About this exercise — Among the records below, find each line that includes the string "volume" and copy it.
(Data to examine)
| compound | space group | case | method | atomic volume [Å³/atom] | lab value |
|---|---|---|---|---|---|
| cubic lithium silver oxide LiAgO | F-43m | - | PBEsol | 12.5 | - |
| trigonal Ga2AlN2Sb | P3m1 | - | SevenNet-0 (machine-learned potential) | 16.5 | - |
| trigonal SiGe | P3m1 | +0.75% uniaxial strain along [0001] | PET-OMat-S (machine-learned potential) | 22.1 | - |
| manganese aluminium boride MAB phase | - | - | MACE-MPA-0 (machine-learned potential) | 9.0 | volume 9.35 Å³/atom (diffraction) |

Calculated properties

Within PET-OMat-S (machine-learned potential), InCo4U (space group F-43m) (remark: without LO-TO splitting) is found to have a top optical phonon of 305 cm⁻¹.
Within MACE-MPA-0 (machine-learned potential), Ga4Mn2Sc (space group I4/mmm) (remark: without LO-TO splitting) is found to have a top optical phonon of 277 cm⁻¹.
HfBa2OS3 (space group Immm) was studied in SevenNet-0 (machine-learned potential) (remark: without LO-TO splitting), where its top optical phonon equals 310 cm⁻¹.
AlInPSb (space group P3m1) was studied in GGA-PBEsol (remark: without LO-TO splitting), where its top optical phonon equals 404 cm⁻¹.
Cu2LaSi (space group Cmcm) was studied in PET-OMAD-S (machine-learned potential) (remark: without LO-TO splitting), where its top optical phonon equals 346 cm⁻¹.
Within PET-OMat-S (machine-learned potential), Ti2Fe7 (space group Fmmm) (remark: without LO-TO splitting) is found to have a top optical phonon of 408 cm⁻¹.
RhPt3Cu2Al3 (space group Pmm2) was studied in MACE-MPA-0 (machine-learned potential) (remark: without LO-TO splitting), where its top optical phonon equals 375 cm⁻¹.
Pb7S3Se3Te (space group R3m) was studied in SevenNet-0 (machine-learned potential) (remark: without LO-TO splitting), where its top optical phonon equals 212 cm⁻¹.
Within PET-OMat-S (machine-learned potential), Cd4Sn4S2Te5Se (space group P2/m) (remark: without LO-TO splitting) is found to have a top optical phonon of 167 cm⁻¹.
Within MACE-MPA-0 (machine-learned potential), AgPtK5O2 (space group P4/mmm) (remark: without LO-TO splitting) is found to have a top optical phonon of 436 cm⁻¹.
AuMgSb (space group F-43m) was studied in PET-OMAD-S (machine-learned potential) (remark: without LO-TO splitting), where its top optical phonon equals 197 cm⁻¹.
Fe2NbMn3 (space group P4/mmm) was studied in GGA-PBEsol (remark: without LO-TO splitting), where its top optical phonon equals 284 cm⁻¹.
Fe3TiHfSb2 (space group R3m) was studied in MACE-MPA-0 (machine-learned potential) (remark: without LO-TO splitting), where its top optical phonon equals 253 cm⁻¹.
Li4Si2S5O (space group Cm) was studied in GGA-PBEsol (remark: without LO-TO splitting), where its top optical phonon equals 606 cm⁻¹.
Within MACE-MPA-0 (machine-learned potential), Sn2CoZr4Hf2 (space group Amm2) (remark: without LO-TO splitting) is found to have a top optical phonon of 175 cm⁻¹.
BaZnPb6 (space group P4/mmm) was studied in HSE (remark: without LO-TO splitting), where its top optical phonon equals 106 cm⁻¹.
Within HSE06+D3(BJ), C2F6Hg2O6S2 (space group P-1) (at 6 GPa) (remark: without LO-TO splitting) is found to have a top optical phonon of 1310 cm⁻¹.
OsO2F4 (space group P61) (+1.5% biaxial strain in the (0001) plane, other dimensions held) was studied in PET-OMAD-S+D3(BJ) (machine-learned potential) (remark: without LO-TO splitting), where its top optical phonon equals 1005 cm⁻¹.
Within GGA-PBEsol, ScRb2SbSe4 (space group P2/m) (remark: without LO-TO splitting) is found to have a top optical phonon of 234 cm⁻¹.
Pt4Ag3 (space group I4/mmm) was studied in SevenNet-l3i5 (machine-learned potential) (remark: without LO-TO splitting), where its top optical phonon equals 158 cm⁻¹.
TlLi2Cl5 (space group I4mm) was studied in GGA-PBEsol (remark: without LO-TO splitting), where its top optical phonon equals 334 cm⁻¹.
Al4Ni2Mn (space group R-3m) was studied in PET-OMat-S (machine-learned potential) (remark: without LO-TO splitting), where its top optical phonon equals 359 cm⁻¹.
Sn4PdNiOs2Ta4 (space group I-4) was studied in MACE-MPA-0 (machine-learned potential) (remark: without LO-TO splitting), where its top optical phonon equals 199 cm⁻¹.
Fe4LaCaGe4 (space group P4/mmm) was studied in GGA-PBEsol (remark: without LO-TO splitting), where its top optical phonon equals 312 cm⁻¹.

First-principles data

## orthorhombic Na8Bi2Se (space group Immm, No. 71)
r2SCAN+rVV10 results
field gradient Vzz (Bi): -14.0 ×10²¹ V/m²
field gradient's asymmetry (Bi): 0.06
quadrupole coupling size (Bi): 142 MHz
highest NQR line (Bi): 23.7 MHz
field gradient Vzz (Se): 6.03 ×10²¹ V/m²
field gradient's asymmetry (Se): 0.42

## hexagonal NbCrB4 (space group P6/mmm, No. 191)
DFT (r2SCAN) results
unscreened plasma energy of free electrons: 3.85 eV
least unscreened plasma energy over polarisations: 3.51 eV
plasmonic quality −ε1/ε2 at 633 nm: 0.31
sunlight absorbed by an opaque piece: 40 %
daylight through a 10 nm film: 24 %
mean interband ε2 from 800 to 2500 nm: 48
(End Data to examine)
Written answer —
| compound | space group | case | method | atomic volume [Å³/atom] | lab value |
| manganese aluminium boride MAB phase | - | - | MACE-MPA-0 (machine-learned potential) | 9.0 | volume 9.35 Å³/atom (diffraction) |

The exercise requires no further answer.